- Text block -
LeetCode 3859 - Count Subarrays With K Distinct Integers

Difficulty: 🔴 Hard
Topics: Array, Hash Table, Sliding Window, Counting

Solution

Problem Understanding

This problem asks us to count subarrays of a given integer array nums such that each subarray contains exactly k distinct integers, and each distinct integer in the subarray appears at least m times. In other words, for a subarray to be valid, it must satisfy two constraints: a cardinality constraint (exactly k distinct numbers) and a frequency constraint (each distinct number appears ≥ m times).

The input nums is an array of integers, with a length up to 10^5. Each element is also up to 10^5. The integers k and m are positive and bounded by the array length. The output is a single integer representing the number of valid subarrays.

Important edge cases include arrays where k > length of nums or m is larger than the frequency of any element, as these make valid subarrays impossible. Another subtle case is when nums contains repeated elements, because a naive approach might miss subarrays that overlap or fail to count them multiple times if needed.

Approaches

The brute-force approach would involve generating all possible subarrays and counting the distinct integers and their frequencies for each subarray. While this guarantees correctness, it is infeasible because the number of subarrays of an array of length n is O(n^2), and checking the frequency for each subarray adds another O(n) in the worst case. This leads to an O(n^3) algorithm, which will not work for n up to 10^5.

- What needs to be done -
Using the write-up on LeetCode 3859 above, please answer these short questions.
(a) What difficulty is the problem given?
(b) What is the maximum length of the input nums?
(c) What overall time complexity does the brute-force approach lead to?

- Records shown -
Calculated properties

According to PW91, B2Al2AsPSb2 (R3m) (remark: doubtful: it includes the strain energy of another functional's geometry) has an energy relative to the composition-weighted average of BAlAsSb and BAlPSb in their R3m forms of 2.677 meV atom⁻¹.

Simulation summary

| Formula | Space group | Case | Functional | Result | experiment |
|---|---|---|---|---|---|
| β-Si3N4 | P63/m | +1% uniaxial strain along [0001] | GFN1-xTB (tight binding) | volume 11 Å³ per atom | unstrained Si3N4 (P63/m): volume 10.39 Å³/atom (150 K, diffraction) |
| L12 MnNi3 | Pm-3m | - | HSE06 hybrid DFT | magnetic moment 1.5 μB per atom | saturation moment per atom 1.1 μB (Cu3Au type, 0 K, ordered) |
| tetragonal Cs1 O4 Os1 Rb1 | I-4 | - | r2SCAN meta-GGA | calculated band gap 1.7 eV | - |
| trigonal Al1 Ga1 S1 Se1 | P3m1 | - | PET-MAD-S 1.6+D3(BJ) (machine-learned potential) | volume 23 Å³ per atom | - |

Computed values

Compound  System  Theory  Remark  Average ICOHP of the H-Si bonds for added H coordinated to 1 Si [eV]  ICOBI-derived mean bond order of H–Si bonds formed by added H having 1 Si in the first coordination shell
4H-SiC(0001), with one H on each top Si atom, after adsorbing 4.1 HCl per nm²  surface unit cell of 0.98 nm²  r2SCAN+rVV10  a rebuilt layer, which a real surface needn't reach; from a provisional projection; on the hexagonally stacked one of this polytype's two terraces  -6.23  0.85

Simulation summary

* C₁₄H₄Te₁₂ (P-1, no. 2): HSE06+D3 computed energy gap 1.06 eV
* VF₃ (C2/m, no. 12): HSE06+D3(BJ) computed energy gap 3.40 eV
* Sr2AlNbO6 (P4/mmm), -2% uniaxial strain along [001]: r²SCAN computed energy gap 0.78 eV
* LiMgFeO₃ (Imm2, no. 44): HSE06 computed energy gap 3.42 eV
* Nb₃Ni₂ (P6₃/mmc, no. 194), shear strain of +3.38% between the [11-20] and [0001] directions: HSEsol computed energy gap 0.00 eV
* Ni₂Pd₂Cu (Cmcm, no. 63): HSEsol computed energy gap 0.00 eV
* FeNi₃B₄ (Pmm2, no. 25): TM computed energy gap 0.00 eV
* Fe₂WMoS₈ (Imm2, no. 44): HSE06+D3(BJ) computed energy gap 0.00 eV
* BeAg₂F₄ (I-42m, no. 121): PBEsol computed energy gap 1.32 eV
* VCu₂ (Cmcm, no. 63): r²SCAN computed energy gap 0.00 eV
* A-type Y₂O₃ (P-3m1, no. 164), -3.6% strain along the [1-100] axis, no transverse cell relaxation: mBJ computed energy gap 5.67 eV [observed: unstrained Y2O3 (Ia-3): band gap = 5.6 eV (approximate)]
* C₆H₄Br₂O₂Se (Pc, no. 7), pressure: 1.5 GPa: HSE06+D3(BJ) computed energy gap 3.94 eV
* MgCd2Hg2Se5 (C2): B3PW91 computed energy gap 1.31 eV
* CdBe₂HgS₄ (I-42m, no. 121): DD-RSH-CAM computed energy gap 2.96 eV
* CsAuMnTe2 (Cmme), spins 120° spiral: LDA+U computed energy gap 1.32 eV
* MnBBiO (Pmc2₁, no. 26): PBEsol computed energy gap 0.00 eV
* Sc₃Sb₂Te (P-3m1, no. 164): TPSS computed energy gap 0.00 eV
* Sr3SnH2 (Cmcm): r²SCAN computed energy gap 0.44 eV
* AuVF₆ (R-3, no. 148), at the lattice parameters of AgVF₆: HSE12 (remark: doubtful: it relaxed to a cell whose proportions differ from the given one's by over 8%) computed energy gap 2.46 eV
* MgCd₅S₄Te₂ (P3m1, no. 156): r²SCAN computed energy gap 0.36 eV
* Ga₂SeTe₂ (Imm2, no. 44), +2.25% strain along the [100] axis, no transverse cell relaxation: M06 computed energy gap 2.43 eV [observed: unstrained Ga2SeTe2 (defect zincblende, vacancies without long-range order, F-43m): band gap = 1.27 eV (optical transmission and reflectance)]
* PbMgSe₂ (Pmc2₁, no. 26): HSE06 computed energy gap 2.40 eV
* Pb₃As₂O₈ (C2/m, no. 12), at the lattice parameters of Pb₃P₂O₈: LAK computed energy gap 4.01 eV
* MgNiGa (I4mm, no. 107): PBEsol computed energy gap 0.00 eV
* SiO₂ (P6₂22, no. 180), -0.8% [0001] uniaxial strain: GLLB-SC computed energy gap 9.84 eV [observed: unstrained SiO2 (phase not stated): band gap = 9.0 eV (indirect)]
* C₈H₉NSe (P-1, no. 2), -0.75% (001) biaxial strain: HSE06+D3(BJ) computed energy gap 2.91 eV
* Re3S3Se2Te (Cm): r²SCAN+D3(BJ) computed energy gap 0.00 eV
* Hg₄STe₃ (P-43m, no. 215), -1.5% (001) biaxial strain: GAM computed energy gap 0.00 eV
* MgRh₂S₄ (Fd-3m, no. 227): PBEsol+DMFT computed energy gap 1.28 eV
* SnW₂S₈ (P-3m1, no. 164): HSE06+D3(BJ) computed energy gap 0.00 eV
* Cd₄HgS₄Te (Imm2, no. 44): HSE06 computed energy gap 1.20 eV
* TiSiO₄ (I4₁/a, no. 88), +1.5% [110] uniaxial strain: PBEsol computed energy gap 2.46 eV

First-principles data

ScGaAlN3 in No. 156; DFT (PBEsol); bulk modulus 231 GPa
PtNiGeSi in No. 6, pressurized to 10 GPa; DFT (PBE); density of states within about 0.2 eV of the Fermi level 0.338 states/eV per atom
zinc-blende AlP in F-43m, +1.12% shear strain between [110] and [001]; DFT-LDA; mean distance to the nearest neighbour 2.348 Å; shortest distance from P to its first shell of neighbours 2.348 Å; longest distance from P to its first shell of neighbours 2.358 Å
PbSiP2 in No. 160; GLLB-SC; mean electron mass 0.36 electron masses
HfFe5Sn2Ge2 in No. 8, (100) biaxial strain, ε = +3%; DFT (PBE); computed band gap 0.00 eV
SnHfSe4 in No. 65; DFT (PBE); density of states within about 0.2 eV of the Fermi level 0.172 states/eV per atom
Th2Sb2SeS in No. 11, pressurized to 3 GPa; SevenNet-l3i5 (machine-learned potential); volume 25.1 Å³ per atom
K5Cl3Br2 in No. 71; r2SCAN+D3(BJ); computed band gap 5.32 eV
{"formula": "Ti2W3Mo5Re4", "sg": "P4/mmm", "xc": "PBEsol", "K0 [GPa]": 294}
{"formula": "LiNb3", "sg": "P4/mmm", "xc": "PBEsol", "K0 [GPa]": 58}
Simulation summary

NiCuAl3 (space group P-3m1), Au substituting for Cu, 1 in 6
functional: rev-vdW-DF2
DOS near E_F (about ±0.4 eV): 0.205 states/eV per atom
NbWS3Se in P3m1, No. 156, +1.2% biaxial strain in the (0001) plane
functional: GFN1-xTB (tight binding)
volume: 17.4 Å³ per atom

TiWN2 in P-3m1, No. 164, at 15 GPa
functional: DFT-PBEsol
volume: 9.3 Å³ per atom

- Solution to the exercise -
(a) Hard
(b) 10^5
(c) O(n^3)